Linear algebra is the branch of mathematics concerning finite or countably infinite dimensional vector spaces, as well as linear mappings between such spaces. Such an investigation is initially motivated by a system of linear equations in several unknowns. Such equations are naturally represented using the formalism of matrices and vectors.
Linear algebra is central to both pure and applied mathematics. For instance abstract algebra arises by relaxing the axioms leading to a number of generalizations. Functional analysis studies the infinite-dimensional version of the theory of vector spaces. Combined with calculus linear algebra facilitates the solution of linear systems of differential equations. Techniques from linear algebra are also used in analytic geometry, engineering, physics, natural sciences, computer science, and the social sciences (particularly in economics). Because linear algebra is such a well-developed theory, nonlinear mathematical models are sometimes approximated by linear ones.

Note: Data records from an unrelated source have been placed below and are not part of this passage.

{"formula": "Pd4CuSb", "sg": "C2/m", "xc": "DFT-r2SCAN", "DOS at E_F with SOC [per eV per atom]": 0.39}
{"formula": "SrAu2As4", "sg": "Fddd", "xc": "r²SCAN+rVV10", "DOS at E_F with SOC [per eV per atom]": 0.014}
{"formula": "orthorhombic Cu14AuAl", "sg": "Amm2, no. 38", "xc": "DFT-r2SCAN", "DOS at E_F with SOC [per eV per atom]": 0.29}
{"formula": "rhombohedral Ti2Cu2AuZn2", "sg": "R-3m, no. 166", "xc": "DFT-r2SCAN", "DOS at E_F with SOC [per eV per atom]": 0.33}
{"formula": "Ni3Pt3Al2", "sg": "Pmmm", "xc": "DFT-r2SCAN", "DOS at E_F with SOC [per eV per atom]": 0.46, "atomisation energy per atom including spin-orbit effects [eV/atom]": 5.16}
{"formula": "orthorhombic Mo2IrPt", "sg": "Pmmm, no. 47", "xc": "DFT-r2SCAN", "DOS at E_F with SOC [per eV per atom]": 0.68}
{"formula": "monoclinic SnSbSe4", "sg": "P2/m, no. 10", "xc": "r²SCAN+rVV10", "DOS at E_F with SOC [per eV per atom]": 0.37}
{"formula": "hexagonal SrSn2", "sg": "P63mc, no. 186", "xc": "DFT-r2SCAN", "DOS at E_F with SOC [per eV per atom]": 0.07}
{"formula": "HfCoRhPt", "sg": "Pmmm", "xc": "DFT-r2SCAN", "DOS at E_F with SOC [per eV per atom]": 0.39, "atomisation energy per atom including spin-orbit effects [eV/atom]": 6.03}
{"formula": "rhombohedral Tl3U3VS8", "sg": "R-3m, no. 166", "xc": "r²SCAN+rVV10", "DOS at E_F with SOC [per eV per atom]": 0.26}
{"formula": "orthorhombic WIrPt", "sg": "Imm2, no. 44", "xc": "DFT-r2SCAN", "DOS at E_F with SOC [per eV per atom]": 0.60, "atomisation energy per atom including spin-orbit effects [eV/atom]": 6.65}
{"formula": "Sr6Sb2PS", "sg": "P21/c", "xc": "r²SCAN+rVV10", "DOS at E_F with SOC [per eV per atom]": 0.23}
{"formula": "orthorhombic NbCr2Pt8", "sg": "Immm, no. 71", "xc": "DFT-r2SCAN", "DOS at E_F with SOC [per eV per atom]": 0.47, "atomisation energy per atom including spin-orbit effects [eV/atom]": 5.35}
{"formula": "hexagonal NbNiSn", "sg": "P63/mmc, no. 194", "xc": "DFT-r2SCAN", "DOS at E_F with SOC [per eV per atom]": 0.69}
{"formula": "rhombohedral Sc3Hf3TaN8", "sg": "R-3m, no. 166", "xc": "DFT-r2SCAN", "DOS at E_F with SOC [per eV per atom]": 0.14, "atomisation energy per atom including spin-orbit effects [eV/atom]": 6.98}
{"formula": "tetragonal Sc3Ru2Pt", "sg": "P4/mmm, no. 123", "xc": "DFT-r2SCAN", "DOS at E_F with SOC [per eV per atom]": 0.40, "atomisation energy per atom including spin-orbit effects [eV/atom]": 5.78}
{"formula": "orthorhombic La3Bi2Se", "sg": "Immm, no. 71", "xc": "r²SCAN+rVV10", "DOS at E_F with SOC [per eV per atom]": 0.37}
{"formula": "orthorhombic Au4Zn2In", "sg": "Cmcm, no. 63", "xc": "DFT-r2SCAN", "DOS at E_F with SOC [per eV per atom]": 0.26}
{"formula": "Ti3Ta2Rh", "sg": "Cmmm", "xc": "DFT-r2SCAN", "DOS at E_F with SOC [per eV per atom]": 1.07, "atomisation energy per atom including spin-orbit effects [eV/atom]": 5.95}
{"formula": "monoclinic La3Ir2Ge4", "sg": "C2/m, no. 12", "xc": "DFT-r2SCAN", "DOS at E_F with SOC [per eV per atom]": 0.41}
{"formula": "tetragonal YRhPt2", "sg": "P4/mmm, no. 123", "xc": "DFT-r2SCAN", "DOS at E_F with SOC [per eV per atom]": 0.91, "atomisation energy per atom including spin-orbit effects [eV/atom]": 5.77}
{"formula": "orthorhombic Y3RuIr2In2Sn", "sg": "Amm2, no. 38", "xc": "DFT-r2SCAN", "DOS at E_F with SOC [per eV per atom]": 0.67}
{"formula": "monoclinic Sr3RhBi", "sg": "C2/m, no. 12", "xc": "r²SCAN+rVV10", "DOS at E_F with SOC [per eV per atom]": 0.27}
{"formula": "monoclinic SrPd2Sn3", "sg": "C2/m, no. 12", "xc": "DFT-r2SCAN", "DOS at E_F with SOC [per eV per atom]": 0.33}
{"formula": "TaAgAu2", "sg": "R3m", "xc": "DFT-r2SCAN", "DOS at E_F with SOC [per eV per atom]": 0.43}
{"formula": "monoclinic Hf4Fe2Ga5", "sg": "P2/m, no. 10", "xc": "DFT-r2SCAN", "DOS at E_F with SOC [per eV per atom]": 0.49}
{"formula": "tetragonal ZrTaAg", "sg": "P4/nmm, no. 129", "xc": "DFT-r2SCAN", "DOS at E_F with SOC [per eV per atom]": 0.88}
{"formula": "orthorhombic Ag2Au2Zn", "sg": "Cmc21, no. 36", "xc": "DFT-r2SCAN", "DOS at E_F with SOC [per eV per atom]": 0.25}
{"formula": "tetragonal Rh2PtCu", "sg": "I-4m2, no. 119", "xc": "DFT-r2SCAN", "DOS at E_F with SOC [per eV per atom]": 0.74, "atomisation energy per atom including spin-orbit effects [eV/atom]": 4.94}
{"formula": "orthorhombic La3IrPd2", "sg": "Cmmm, no. 65", "xc": "DFT-r2SCAN", "DOS at E_F with SOC [per eV per atom]": 0.55}
{"formula": "orthorhombic Ti4AuIn", "sg": "Cmmm, no. 65", "xc": "DFT-r2SCAN", "DOS at E_F with SOC [per eV per atom]": 0.62}
{"formula": "monoclinic Ti2W3As4", "sg": "Cm, no. 8", "xc": "DFT-r2SCAN", "DOS at E_F with SOC [per eV per atom]": 0.31}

MIT offers the course in linear algebra which offers a thorough introduction to the subject. We have recommended it on the blog earlier. It is taught by Gilbert Strang, a teacher I hold in high regards for his ability to deliver a subject in an approachable way. The course consists of 34 lectures each being about 45 minutes as far as I know, plus a lot of exercises and answers for you to get it under your finger nails. I have seen the course many years ago when I was reading up on the subject and can recommend the course as something which will give you a gentle but thorough introduction to the topic.

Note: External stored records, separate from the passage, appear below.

Computed values

| Formula | Symmetry | System | measured | Functional | Remark | Result |
|---|---|---|---|---|---|---|
| TiSe(101̄0) surface | P6₃/mmc | 11.6 Å film | - | r2SCAN | - | work function 3.9 eV |
| PdNi | Pmmn | (001) surface, 21.6 Å film | - | PBE | - | work function 4.6 eV |
| HfTiSi₂(010) surface | Pmc2₁ | 10.3 Å film | - | PBE | - | work function 4.0 eV |
| SiGeC₂ | P4̄m2 | B substituting for C (next to 4 Si), 1 in 16 | - | PET-OMat-S (machine-learned potential) | - | substitution energy 1.7 eV |
| BaPbHf₂O₆ | P4/mmm | - | - | r2SCAN | - | volume 14 Å³/atom |
| CaPd₂As₂(100) surface | I4/mmm | 8.6 Å film | - | r2SCAN | - | mean distance to the nearest neighbour 2.581 Å; distance between the film's outermost nuclei 6.931 Å; shortest distance between two atoms 2.437 Å |
| InAu₂Bi | P6̄m2 | - | - | optB88-vdW | - | bulk modulus 71 GPa |
| Ag | R3̄m | - | - | r²SCAN+rVV10 | - | density of states within about 0.2 eV of the Fermi level 0.271 states/eV per atom; mean Fermi velocity 13.59 10⁵ m/s |
| BN | P6̄m2 | neutral B vacancy (site 2 of 2), 36-atom cell | - | r²SCAN+rVV10 | - | net spin moment of the cell 3 μB; largest spin moment on one atom 0.598 μB |
| GaTe | R3m | sheet, 2 layers | GaTe (C2/m): band gap = 1.67 eV (nanostructure, 4 layers, room-temperature photoluminescence peak) | HSE06@PBE | - | theoretical band gap 1.4 eV |
| SiSn | P3m1 | Sb substituting for Sn (site 1 of 3), 1 in 12 | - | r2SCAN | doubtful | density of states within about 0.4 eV of the Fermi level 0.222 states/eV per atom |
| MoWTe₄ | - | ultrathin sheet | - | HSE06 | - | electron affinity 3.4 eV |
| GaAl₂Sb₂As(100) surface | Imm2 | 6.4 Å film | - | r2SCAN | - | electron affinity 4.8 eV |
| Bi₅SbTe₈Se | - | ultrathin sheet | - | HSE06 | doubtful | electron affinity 4.5 eV |
| orthorhombic MgSiN₂(100) surface | Pna2₁ | 5.3 Å film | - | PBE | - | mean distance to the nearest neighbour 1.750 Å; distance between the film's outermost nuclei 3.555 Å; shortest distance between two atoms 1.656 Å |
| LiCo2 | P63/mmc | - | - | PBEsol | - | lattice constant a 4.671 Å; lattice constant c 7.543 Å |
| WTiSi₂ | P6̄m2 | Mn substituting for W, 1 in 9 | - | r2SCAN | doubtful: it includes the strain energy of another functional's geometry | substitution energy 0.0 eV |
| ScMnAu4 | C2/m | (010) surface, 7.2 Å film | - | LDA | - | work function 4.3 eV |
| PbTi₃(0001) surface | P6₃/mmc | 7.0 Å film | - | PBE | doubtful: it includes the strain energy of another functional's geometry | surface energy 1.4 J/m2 |
| SbNbS₄ | P6̄m2 | - | - | PBE+rVV10L | - | formation energy -0.5 eV/atom |
| YScInN₃ | - | (010)-oriented film, about 7 Å thick (on the ordered crystal's own axes), with Lu for the outermost Y | - | RPBE | - | electron affinity 2.6 eV |
| Sr₂Br₃I | P6̄m2 | - | - | LDA | - | volume 45 Å³/atom |
| antiferroelectric orthorhombic PbHfO₃ | - | Sb substituting for Pb (4-fold site), 1 in 8 | - | PBE | doubtful: it includes the strain energy of another functional's geometry | substitution energy 2.2 eV |
| ZnSnAsSb | R3m | neutral Sb vacancy, 28-atom cell | - | r2SCAN | - | density of states within about 0.4 eV of the Fermi level 0.202 states/eV per atom |
| Be4Se3S | P-43m | - | - | PBE | - | density 3.813 g/cm³; mean distance to the nearest neighbour 2.178 Å; lattice constant a 5.102 Å; mean distance from Se to its 4 nearest neighbours 2.231 Å; mean distance from S to its 4 nearest neighbours 2.147 Å |
| InGa₃Se₃S | P3m1 | - | - | PBE+D3(BJ) | - | lattice constant a 3.787 Å; lattice constant c 15.96 Å |
| NbW₂Mo₃C₆ | P3m1 | - | - | TPSS | - | density of states within about 0.4 eV of the Fermi level 0.284 states/eV per atom |
| FeCoB(110) surface | Fmmm | 3.6 Å film | - | r2SCAN | - | work function 4.2 eV |
| MnRuP₂ | P2₁/m | - | - | PBEsol | - | lowest optical phonon at the zone centre (negative if imaginary) 117.6 cm⁻¹ |
| C14 SrMg₂ | - | - | formation enthalpy = -21.3 kJ/mol (Laves phase) | PET-MAD-S 1.6 (machine-learned potential) | - | formation energy -0.1 eV/atom |
| Co₂NiSi₆ | P3̄m1 | Ge substituting for Si (next to 3 Co, 1 Ni and 6 Si), 16.7% Ge | - | LDA | - | lattice constant a 3.767 Å; lattice constant c 9.300 Å; mean distance from the doped site to its 10 nearest neighbours 2.548 Å; change in volume per atom 2.388 % |
| GeSe₂ | P3̄m1 | ultrathin sheet, 2 layers | - | PBE+D3(BJ) | - | mean distance to the nearest neighbour 2.571 Å; height between the outermost atoms 8.971 Å; mean spacing of the layers 5.932 Å |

The only thing I would recommend is that rather than you watching the tidbits of videos for each lecture, you watch the whole lecture which has been taught. This gives a much more coherent understanding of the topic. Officially Multivariable calculus is a prerequisite, but it also mentions that you should be able to understand the course without it. However, if you like to study mutlivariable calculus, just follow the link to some good resources.

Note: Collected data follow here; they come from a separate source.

{"compound": "a Ge dangling bond (backed by three Si) near the interface of SiO2 on relaxed Si0.75Ge0.25(001)", "system": "0.5 Å into the Si0.75Ge0.25 from interface 2, total charge +1, reaction: Ge-H + H in a bond of the channel → bare Ge + H2", "method": "DFT (r2SCAN)", "remark": "one path at one site in one model; the same calculation in HSE06 missed its lab check", "activated-complex energy relative to an isolated uncharged dangling bond, H₂ in vacuum and a hole at the Si₀.₇₅Ge₀.₂₅ valence-band top [eV]": 1.22, "FS energy vs. bare neutral DB, H₂(g) and a hole at the Si₀.₇₅Ge₀.₂₅ VB edge [eV]": 0.38}
{"compound": "Si dangling bond bonded to two Si atoms and one Ge atom near the interface of a HfO₂/SiO₂ gate stack on strained Si₀.₇₅Ge₀.₂₅(001), Si₀.₇₅Ge₀.₂₅ at the in-plane lattice constant of Si", "system": "0.4 Å into the Si0.75Ge0.25 from interface 1, the upper (001) face of Si0.75Ge0.25 against SiO2, total charge +1, reaction: Si-H + H on an anion → bare Si + H2", "method": "hybrid DFT (HSE06)", "remark": "one path at one site in one model; this method missed its lab check", "activated-complex energy relative to an isolated uncharged dangling bond, H₂ in vacuum and a hole at the Si₀.₇₅Ge₀.₂₅ valence-band top [eV]": 0.90, "FS energy vs. bare neutral DB, H₂(g) and a hole at the Si₀.₇₅Ge₀.₂₅ VB edge [eV]": 0.05}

DFT results

GaAl7N8 (Cm), Ta on Ga's site, an ordered alloy by r2SCAN (remark: the spin is unsure) → number of unpaired electrons in the +2 charge state 0.0, number of unpaired electrons in the +1 charge state 1, number of unpaired electrons in the 0 charge state 2, number of unpaired electrons in the -1 charge state 3, μ_Ta in the PAW sphere at defect charge state q = +1 0.63 Bohr magnetons, μ_Ta in the PAW sphere at defect charge state q = 0 1.18 Bohr magnetons
the reaction CHCHCHC* → CCHCHC* + H* on Mo(110) by rev-vdW-DF2 (remark: this method missed its lab check) → ETS − EIS, with the adsorbed reactant as initial state 0.65 eV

{"formula": "Ba6Se3Te2S", "sg": "C2/m", "xc": "WC", "remark": "doubtful: it includes the strain energy of another functional's geometry", "ΔE_mix vs. P4/mmm Ba₂SeTe and P4/mmm Ba₂SeS [meV atom⁻¹]": -1.377}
Simulation summary

- tetragonal Pb<sub>2</sub>CsBr<sub>5</sub> (I4/mcm): r2SCAN-L lattice parameter a 8.531 angstrom, unit-cell parameter c 15.397 angstrom [experiment: a = 8.476, c = 15.197 Å (powder XRD)]
- KLuW2O8 (C2/c): B3LYP (remark: the highest of several in any direction) LO(Γ) frequency 943 cm^-1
Calculated properties

Cd2CuO8P2 (P-1), (001) face, 13.0 Å film by HSE → mean nearest-neighbor separation 1.666 Å, film thickness measured between the outermost atomic centers 11.07 Å, shortest interatomic distance 1.519 Å
B2CoCr2 (P4/mbm), (101) face, 6.5 Å film by r²SCAN → mean nearest-neighbor separation 1.989 Å, film thickness measured between the outermost atomic centers 6.042 Å, shortest interatomic distance 1.738 Å
Ba2Ga2Pd, thin film exposing the (001) face, about 11 Å thick (on the ordered crystal's own axes), with Al for the outermost Ga by GGA-PBEsol → mean nearest-neighbor separation 2.847 Å, vertical height h between the lowest and highest atoms 8.379 Å, separation between a replacement atom and the closest atom in the rest of the thin film 2.478 Å
CaIr2O6 (P-31m), (10-11) surface, 13.2 Å film by r²SCAN (remark: doubtful) → mean nearest-neighbor separation 1.964 Å, film thickness measured between the outermost atomic centers 12.14 Å, shortest interatomic distance 1.790 Å
Au2BiSn (P-6m2), (11-20) face, 8.9 Å film by r²SCAN → mean nearest-neighbor separation 2.821 Å, film thickness measured between the outermost atomic centers 7.050 Å, shortest interatomic distance 2.774 Å
UGeO4 (I41/a), (001) surface, 5.5 Å film by GGA-PBEsol → mean nearest-neighbor separation 1.858 Å, film thickness measured between the outermost atomic centers 4.436 Å, shortest interatomic distance 1.767 Å
AgBaZn2 (R-3m), (11-20) face, 9.0 Å film by r²SCAN → mean nearest-neighbor separation 2.784 Å, film thickness measured between the outermost atomic centers 7.546 Å, shortest interatomic distance 2.528 Å
NiNbP2 (P63/mmc), (11-20) surface, 8.4 Å film by r²SCAN → mean nearest-neighbor separation 2.281 Å, film thickness measured between the outermost atomic centers 6.814 Å, shortest interatomic distance 2.166 Å
Ti3MoAl2 (P-3m1), (10-10) surface, 11.6 Å film by r²SCAN → mean nearest-neighbor separation 2.671 Å, film thickness measured between the outermost atomic centers 10.23 Å, shortest interatomic distance 2.623 Å
layered perovskite O4Sr2V, (100) face, 9.4 Å film by r²SCAN → mean nearest-neighbor separation 2.082 Å, film thickness measured between the outermost atomic centers 7.776 Å, shortest interatomic distance 1.787 Å
B2V3 (P4/mbm), (101) face, 5.3 Å film by r²SCAN → mean nearest-neighbor separation 2.021 Å, film thickness measured between the outermost atomic centers 4.593 Å, shortest interatomic distance 1.731 Å
LaRuFeP2 (I-4m2), (100) surface, 5.9 Å film by r²SCAN → mean nearest-neighbor separation 2.353 Å, film thickness measured between the outermost atomic centers 4.495 Å, shortest interatomic distance 2.123 Å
DFT (r2SCAN) predicts that Ca3Ga2Al9 (space group Immm) has a n(Ga 4s) per atom summed over filled states of 1.2, a Ga 4s-band center vs. EF (occupied states) of -6.33 eV, a n(Ga 4p) per atom summed over filled states of 2.3, a Ga 4p-band center vs. EF (occupied states) of -3.72 eV, a n(Al 3p) per atom summed over filled states of 2.3 and an Al 3p-band center vs. EF (occupied states) of -3.27 eV.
First-principles data

BiAlS3 [P3m1], sheet, 2 layers by PBE+D3(BJ) (remark: doubtful) => electron affinity 3.69 eV
2H-WSSe, freestanding sheet, 1 monolayer by rev-vdW-DF2 (remark: doubtful) => electron affinity 3.37 eV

As with most other basic math topics Khan academy has a long series on linear algebra. This is more focused on how to a apply the different formulas and what the different elements does than actually deriving the formulas and proving that they are true. I have used this resource to gain a better understanding of some topics and not least refresh some topics that I had nearly forgotten. I wouldn’t use this as a stand alone source if you are looking into linear algebra, but I would definitely use it as a supplement for most other sources to pick up on things that are difficult to understand when you are first introduced to them.
I find this book to give a good introduction to the topic of linear algebra. It is not very rigorous, so if you are looking for a book which takes on a more proof based approach this one is not for you. However, if you are looking for an introduction to the topic, then this is a good book for breaking into it. I know that many people recommend this book together with the MIT lectures recommended above. Another comment I have read, suggests to take a cup of tea and read the book slowly in order to really understand the concept. I think that is a more general comment to mathematics then to this book in general.